**Source text**
Neoliberal Newspeak II

July 19, 2011 Category: Economics




Additional ways to deconstruct Neoliberal Newspeak involve exposing the ersatz virtues that are often touted in right-wing polemic.  Each is used as an excuse to promote corporatist economic policies.  What follows are nine of the most common examples.

Even as they promote neuroses about the dangers of highly-concentrated government power, the glorification of highly-concentrated private power has become a pathology amongst the more obstinate right wing ideologues.  Apologetics for HCP as private power have become an art-form.  Neoliberal polemic has proven very seductive and highly effective.  Free enterprise fetishists like to use nine buzz-terms in their repertoire.  The meaning behind each term should be noted each time we hear it.


THEIR conception amounts to self-absorption, greed, or narcissism.  Ralph Waldo Emerson would cringe if he encountered this twisted and contorted use of this term.  The Neoliberal sense of “self reliance” is based on the queer notion that if we leave everyone to fend for themselves, a Shangri La of meritocracy and widespread prosperity will result.  This is predicated on the theory that humans should be treated as isolatable agents of self-interest—atomize-able utility maximizers operating in a world without structural inequalities and without information asymmetries.  Not only does such a world not exist, but to caricature humans as largely rational, self-interested atoms is to degrade the very concept, “human”.  Humans are far more than maximizers of utility: they are social creatures.  Democracy is not merely about prerogative to do whatever one can to “get ahead”; it operates on civic-mindedness, social responsibility, and human solidarity.

**About this exercise**
Decide whether each of these statements agrees with the text on Neoliberal Newspeak. Reply yes or no to each, and quote the words of the text that settle it.
1. The text announces twelve common examples.
2. The text says that humans are social creatures.
3. According to the text, a world without structural inequalities and without information asymmetries exists.

**Source material**
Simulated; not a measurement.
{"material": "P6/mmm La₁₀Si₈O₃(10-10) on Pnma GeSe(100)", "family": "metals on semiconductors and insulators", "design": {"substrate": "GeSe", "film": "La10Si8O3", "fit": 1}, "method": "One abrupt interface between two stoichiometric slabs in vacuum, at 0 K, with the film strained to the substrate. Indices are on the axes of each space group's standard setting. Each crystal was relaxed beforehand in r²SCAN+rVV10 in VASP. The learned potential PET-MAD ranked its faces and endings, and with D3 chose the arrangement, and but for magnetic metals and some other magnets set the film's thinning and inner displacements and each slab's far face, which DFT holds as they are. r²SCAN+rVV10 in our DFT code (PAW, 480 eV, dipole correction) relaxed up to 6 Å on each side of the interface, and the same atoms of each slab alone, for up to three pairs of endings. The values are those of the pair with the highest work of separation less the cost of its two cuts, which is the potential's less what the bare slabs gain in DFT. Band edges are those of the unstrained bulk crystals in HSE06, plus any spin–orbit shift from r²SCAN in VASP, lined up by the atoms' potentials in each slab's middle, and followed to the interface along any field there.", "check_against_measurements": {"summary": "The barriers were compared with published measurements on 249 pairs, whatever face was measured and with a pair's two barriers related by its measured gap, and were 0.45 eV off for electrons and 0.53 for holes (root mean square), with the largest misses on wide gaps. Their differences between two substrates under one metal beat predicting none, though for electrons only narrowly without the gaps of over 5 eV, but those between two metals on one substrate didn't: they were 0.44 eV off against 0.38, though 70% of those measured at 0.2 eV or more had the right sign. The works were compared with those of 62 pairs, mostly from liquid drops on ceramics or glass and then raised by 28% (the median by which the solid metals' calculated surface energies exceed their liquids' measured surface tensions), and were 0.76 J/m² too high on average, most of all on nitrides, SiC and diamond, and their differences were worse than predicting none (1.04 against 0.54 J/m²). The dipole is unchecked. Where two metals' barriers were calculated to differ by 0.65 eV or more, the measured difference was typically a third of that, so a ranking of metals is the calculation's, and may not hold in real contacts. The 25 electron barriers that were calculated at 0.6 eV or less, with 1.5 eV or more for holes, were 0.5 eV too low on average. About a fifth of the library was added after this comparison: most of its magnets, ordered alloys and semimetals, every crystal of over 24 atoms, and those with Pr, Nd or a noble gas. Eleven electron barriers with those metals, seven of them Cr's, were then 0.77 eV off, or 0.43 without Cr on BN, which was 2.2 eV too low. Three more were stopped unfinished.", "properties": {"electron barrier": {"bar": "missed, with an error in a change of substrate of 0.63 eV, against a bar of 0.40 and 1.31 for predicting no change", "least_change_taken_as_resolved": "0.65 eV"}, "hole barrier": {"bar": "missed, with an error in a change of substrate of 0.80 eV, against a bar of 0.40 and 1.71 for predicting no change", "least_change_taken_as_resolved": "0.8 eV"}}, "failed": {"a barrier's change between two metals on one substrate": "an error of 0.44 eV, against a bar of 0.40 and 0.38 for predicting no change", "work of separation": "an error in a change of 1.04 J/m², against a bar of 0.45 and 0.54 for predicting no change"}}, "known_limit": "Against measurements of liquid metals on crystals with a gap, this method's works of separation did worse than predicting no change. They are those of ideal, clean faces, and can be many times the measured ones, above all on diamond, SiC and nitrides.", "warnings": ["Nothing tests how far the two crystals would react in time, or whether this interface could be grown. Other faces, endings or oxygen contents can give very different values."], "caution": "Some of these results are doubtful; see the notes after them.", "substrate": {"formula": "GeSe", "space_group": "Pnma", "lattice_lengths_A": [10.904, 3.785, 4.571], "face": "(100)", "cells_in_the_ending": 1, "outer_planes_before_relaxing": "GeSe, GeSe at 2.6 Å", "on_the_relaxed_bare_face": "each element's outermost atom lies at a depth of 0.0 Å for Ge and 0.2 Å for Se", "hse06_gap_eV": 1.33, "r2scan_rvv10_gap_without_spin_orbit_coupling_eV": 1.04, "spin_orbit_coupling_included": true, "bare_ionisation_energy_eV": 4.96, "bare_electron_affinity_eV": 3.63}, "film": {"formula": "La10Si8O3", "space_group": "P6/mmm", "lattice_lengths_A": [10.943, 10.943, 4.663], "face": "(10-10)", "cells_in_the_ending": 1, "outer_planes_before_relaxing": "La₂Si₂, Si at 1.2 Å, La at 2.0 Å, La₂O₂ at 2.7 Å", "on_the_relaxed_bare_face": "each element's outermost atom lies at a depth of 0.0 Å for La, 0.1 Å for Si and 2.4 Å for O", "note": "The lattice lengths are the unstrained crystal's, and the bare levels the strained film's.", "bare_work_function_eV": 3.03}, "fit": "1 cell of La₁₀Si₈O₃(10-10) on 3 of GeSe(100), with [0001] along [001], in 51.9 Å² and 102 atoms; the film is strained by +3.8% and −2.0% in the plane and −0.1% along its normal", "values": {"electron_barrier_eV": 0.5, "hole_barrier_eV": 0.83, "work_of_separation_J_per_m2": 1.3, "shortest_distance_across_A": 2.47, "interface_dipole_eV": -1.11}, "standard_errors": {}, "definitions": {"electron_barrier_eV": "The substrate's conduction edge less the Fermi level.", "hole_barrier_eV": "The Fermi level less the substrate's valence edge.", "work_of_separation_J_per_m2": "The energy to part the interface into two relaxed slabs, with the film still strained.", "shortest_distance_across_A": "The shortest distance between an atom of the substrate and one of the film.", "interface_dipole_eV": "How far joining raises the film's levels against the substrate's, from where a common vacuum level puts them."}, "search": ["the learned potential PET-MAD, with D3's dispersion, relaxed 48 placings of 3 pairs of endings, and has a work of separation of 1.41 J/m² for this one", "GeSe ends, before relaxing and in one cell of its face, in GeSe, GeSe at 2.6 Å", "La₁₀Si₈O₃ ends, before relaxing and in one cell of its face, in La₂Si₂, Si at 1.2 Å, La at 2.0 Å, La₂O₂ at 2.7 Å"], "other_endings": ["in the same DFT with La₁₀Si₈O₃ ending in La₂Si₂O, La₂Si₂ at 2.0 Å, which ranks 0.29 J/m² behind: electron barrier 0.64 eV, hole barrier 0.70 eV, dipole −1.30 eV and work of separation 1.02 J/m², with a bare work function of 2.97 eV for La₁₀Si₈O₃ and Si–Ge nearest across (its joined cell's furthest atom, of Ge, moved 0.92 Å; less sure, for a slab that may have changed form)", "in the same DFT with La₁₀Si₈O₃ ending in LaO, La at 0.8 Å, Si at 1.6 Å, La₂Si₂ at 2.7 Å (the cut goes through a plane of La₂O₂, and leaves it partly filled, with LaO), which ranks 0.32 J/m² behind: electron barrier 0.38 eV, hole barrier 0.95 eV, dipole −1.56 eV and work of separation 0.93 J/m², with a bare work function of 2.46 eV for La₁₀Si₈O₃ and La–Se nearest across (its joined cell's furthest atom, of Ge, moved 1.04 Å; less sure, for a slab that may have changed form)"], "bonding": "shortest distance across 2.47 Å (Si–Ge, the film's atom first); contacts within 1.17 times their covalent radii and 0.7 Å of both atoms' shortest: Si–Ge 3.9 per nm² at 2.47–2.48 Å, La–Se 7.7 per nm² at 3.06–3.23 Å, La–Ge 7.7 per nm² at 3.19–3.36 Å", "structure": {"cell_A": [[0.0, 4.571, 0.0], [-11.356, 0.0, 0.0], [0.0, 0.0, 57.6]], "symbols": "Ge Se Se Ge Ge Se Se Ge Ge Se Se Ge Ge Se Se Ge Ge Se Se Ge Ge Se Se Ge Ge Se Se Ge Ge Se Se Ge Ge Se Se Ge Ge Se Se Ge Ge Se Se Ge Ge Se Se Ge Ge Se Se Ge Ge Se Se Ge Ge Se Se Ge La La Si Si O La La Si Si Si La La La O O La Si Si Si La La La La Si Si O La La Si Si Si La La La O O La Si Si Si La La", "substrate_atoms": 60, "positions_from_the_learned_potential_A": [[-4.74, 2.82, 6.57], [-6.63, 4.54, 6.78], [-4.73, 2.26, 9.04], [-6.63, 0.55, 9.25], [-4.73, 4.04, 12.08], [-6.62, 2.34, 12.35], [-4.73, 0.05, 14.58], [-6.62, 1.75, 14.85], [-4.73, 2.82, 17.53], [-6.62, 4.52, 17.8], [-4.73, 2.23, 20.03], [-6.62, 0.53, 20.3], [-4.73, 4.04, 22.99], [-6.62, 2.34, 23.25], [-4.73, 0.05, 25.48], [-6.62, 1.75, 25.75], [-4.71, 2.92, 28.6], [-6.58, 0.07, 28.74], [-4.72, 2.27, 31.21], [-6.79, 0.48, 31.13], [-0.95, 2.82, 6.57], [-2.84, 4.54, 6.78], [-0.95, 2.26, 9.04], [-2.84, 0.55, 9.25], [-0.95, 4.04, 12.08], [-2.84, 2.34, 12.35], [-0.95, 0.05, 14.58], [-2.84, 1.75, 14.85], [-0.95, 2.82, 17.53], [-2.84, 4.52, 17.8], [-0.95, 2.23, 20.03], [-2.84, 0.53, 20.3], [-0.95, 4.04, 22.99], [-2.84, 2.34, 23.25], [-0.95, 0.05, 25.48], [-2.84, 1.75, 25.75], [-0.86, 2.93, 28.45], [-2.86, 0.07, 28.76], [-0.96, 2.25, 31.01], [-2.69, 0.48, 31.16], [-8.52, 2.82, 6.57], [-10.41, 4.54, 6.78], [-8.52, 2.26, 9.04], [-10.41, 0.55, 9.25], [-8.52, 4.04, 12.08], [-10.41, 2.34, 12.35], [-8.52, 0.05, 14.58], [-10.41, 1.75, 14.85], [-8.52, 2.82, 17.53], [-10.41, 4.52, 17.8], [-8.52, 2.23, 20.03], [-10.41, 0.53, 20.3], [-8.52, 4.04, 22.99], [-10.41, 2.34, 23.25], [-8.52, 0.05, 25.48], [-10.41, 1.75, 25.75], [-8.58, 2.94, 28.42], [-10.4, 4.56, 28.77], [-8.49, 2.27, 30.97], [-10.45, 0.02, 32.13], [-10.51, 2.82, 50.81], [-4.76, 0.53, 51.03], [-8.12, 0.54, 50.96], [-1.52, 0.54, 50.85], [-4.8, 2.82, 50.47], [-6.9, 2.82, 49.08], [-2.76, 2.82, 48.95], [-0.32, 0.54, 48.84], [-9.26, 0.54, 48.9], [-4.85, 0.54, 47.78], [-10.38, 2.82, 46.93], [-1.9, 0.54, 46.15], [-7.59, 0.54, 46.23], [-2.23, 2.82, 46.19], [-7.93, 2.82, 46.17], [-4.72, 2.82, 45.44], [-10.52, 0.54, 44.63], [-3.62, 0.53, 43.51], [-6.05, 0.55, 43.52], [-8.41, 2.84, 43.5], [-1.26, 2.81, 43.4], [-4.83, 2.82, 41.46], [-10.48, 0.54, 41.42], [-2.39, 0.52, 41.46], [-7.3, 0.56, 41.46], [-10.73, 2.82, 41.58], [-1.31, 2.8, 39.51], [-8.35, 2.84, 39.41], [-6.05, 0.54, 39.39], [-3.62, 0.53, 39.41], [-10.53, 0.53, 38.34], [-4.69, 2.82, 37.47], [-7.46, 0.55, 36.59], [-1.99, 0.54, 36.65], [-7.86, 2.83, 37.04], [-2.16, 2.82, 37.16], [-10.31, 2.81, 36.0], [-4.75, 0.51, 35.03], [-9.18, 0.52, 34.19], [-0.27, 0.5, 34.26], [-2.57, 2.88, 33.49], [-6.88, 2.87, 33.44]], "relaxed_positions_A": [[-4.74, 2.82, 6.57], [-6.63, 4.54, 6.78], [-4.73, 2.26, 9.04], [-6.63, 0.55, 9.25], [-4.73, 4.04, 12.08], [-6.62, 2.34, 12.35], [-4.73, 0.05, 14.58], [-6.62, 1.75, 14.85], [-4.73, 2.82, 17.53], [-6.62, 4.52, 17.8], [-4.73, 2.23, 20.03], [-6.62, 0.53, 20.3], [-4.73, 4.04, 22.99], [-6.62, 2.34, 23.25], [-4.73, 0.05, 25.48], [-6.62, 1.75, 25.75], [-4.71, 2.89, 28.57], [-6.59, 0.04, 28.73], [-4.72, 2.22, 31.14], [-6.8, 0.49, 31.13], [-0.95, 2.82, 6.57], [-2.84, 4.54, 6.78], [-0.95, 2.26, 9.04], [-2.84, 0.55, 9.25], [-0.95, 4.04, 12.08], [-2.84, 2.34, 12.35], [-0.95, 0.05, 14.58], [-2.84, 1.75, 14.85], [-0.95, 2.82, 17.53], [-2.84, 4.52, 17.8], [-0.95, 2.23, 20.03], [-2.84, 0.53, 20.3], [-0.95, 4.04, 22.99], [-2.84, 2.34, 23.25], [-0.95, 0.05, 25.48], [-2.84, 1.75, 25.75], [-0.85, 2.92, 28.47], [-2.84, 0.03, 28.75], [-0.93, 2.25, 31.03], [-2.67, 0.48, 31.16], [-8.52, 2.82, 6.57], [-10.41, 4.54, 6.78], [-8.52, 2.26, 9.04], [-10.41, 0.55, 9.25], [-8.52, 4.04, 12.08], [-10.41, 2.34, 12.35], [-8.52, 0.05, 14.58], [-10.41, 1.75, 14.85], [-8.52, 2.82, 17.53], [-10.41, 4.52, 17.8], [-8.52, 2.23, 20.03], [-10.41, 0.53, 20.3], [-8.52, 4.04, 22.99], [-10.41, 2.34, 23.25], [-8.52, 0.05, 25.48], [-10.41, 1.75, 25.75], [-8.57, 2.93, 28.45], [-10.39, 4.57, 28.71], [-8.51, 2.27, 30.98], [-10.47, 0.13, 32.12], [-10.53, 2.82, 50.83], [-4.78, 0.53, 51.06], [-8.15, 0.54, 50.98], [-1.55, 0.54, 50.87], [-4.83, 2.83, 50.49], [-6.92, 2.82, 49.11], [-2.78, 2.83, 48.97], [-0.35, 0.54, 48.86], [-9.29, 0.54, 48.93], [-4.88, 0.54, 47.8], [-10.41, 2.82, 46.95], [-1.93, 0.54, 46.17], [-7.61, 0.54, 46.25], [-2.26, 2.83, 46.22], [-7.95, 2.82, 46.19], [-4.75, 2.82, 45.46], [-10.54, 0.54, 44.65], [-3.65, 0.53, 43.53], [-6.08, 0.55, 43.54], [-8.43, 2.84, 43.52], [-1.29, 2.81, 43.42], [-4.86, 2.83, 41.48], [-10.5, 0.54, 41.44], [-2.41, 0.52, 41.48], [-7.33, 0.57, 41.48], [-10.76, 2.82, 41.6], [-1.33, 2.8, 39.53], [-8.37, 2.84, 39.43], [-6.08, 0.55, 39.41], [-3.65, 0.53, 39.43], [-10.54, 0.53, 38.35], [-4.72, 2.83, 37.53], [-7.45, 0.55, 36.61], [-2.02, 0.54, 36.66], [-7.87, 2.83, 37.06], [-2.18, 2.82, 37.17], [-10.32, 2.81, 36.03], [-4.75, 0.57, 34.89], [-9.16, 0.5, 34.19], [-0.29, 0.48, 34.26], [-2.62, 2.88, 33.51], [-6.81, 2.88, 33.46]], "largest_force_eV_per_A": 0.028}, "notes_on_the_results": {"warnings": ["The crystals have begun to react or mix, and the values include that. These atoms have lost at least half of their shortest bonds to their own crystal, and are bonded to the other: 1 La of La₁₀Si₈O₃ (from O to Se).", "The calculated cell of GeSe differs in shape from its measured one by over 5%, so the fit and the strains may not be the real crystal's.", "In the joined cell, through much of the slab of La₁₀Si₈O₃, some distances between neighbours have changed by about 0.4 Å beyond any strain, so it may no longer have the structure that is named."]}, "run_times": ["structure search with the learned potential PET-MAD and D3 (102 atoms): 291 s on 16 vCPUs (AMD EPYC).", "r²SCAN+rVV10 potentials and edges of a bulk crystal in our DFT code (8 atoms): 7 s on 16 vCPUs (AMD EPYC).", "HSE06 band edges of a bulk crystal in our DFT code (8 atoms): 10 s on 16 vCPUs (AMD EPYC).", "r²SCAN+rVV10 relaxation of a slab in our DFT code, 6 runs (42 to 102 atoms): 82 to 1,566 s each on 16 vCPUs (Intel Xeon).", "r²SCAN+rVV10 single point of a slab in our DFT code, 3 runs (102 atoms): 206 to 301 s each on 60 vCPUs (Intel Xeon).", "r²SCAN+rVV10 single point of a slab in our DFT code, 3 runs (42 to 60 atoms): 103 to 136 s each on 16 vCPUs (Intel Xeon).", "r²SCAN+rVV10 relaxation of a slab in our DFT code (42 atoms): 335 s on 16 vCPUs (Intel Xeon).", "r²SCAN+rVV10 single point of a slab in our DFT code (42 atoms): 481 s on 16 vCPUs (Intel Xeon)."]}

**Task result**
1. No: "What follows are nine of the most common examples."
2. Yes: "they are social creatures"
3. No: "Not only does such a world not exist"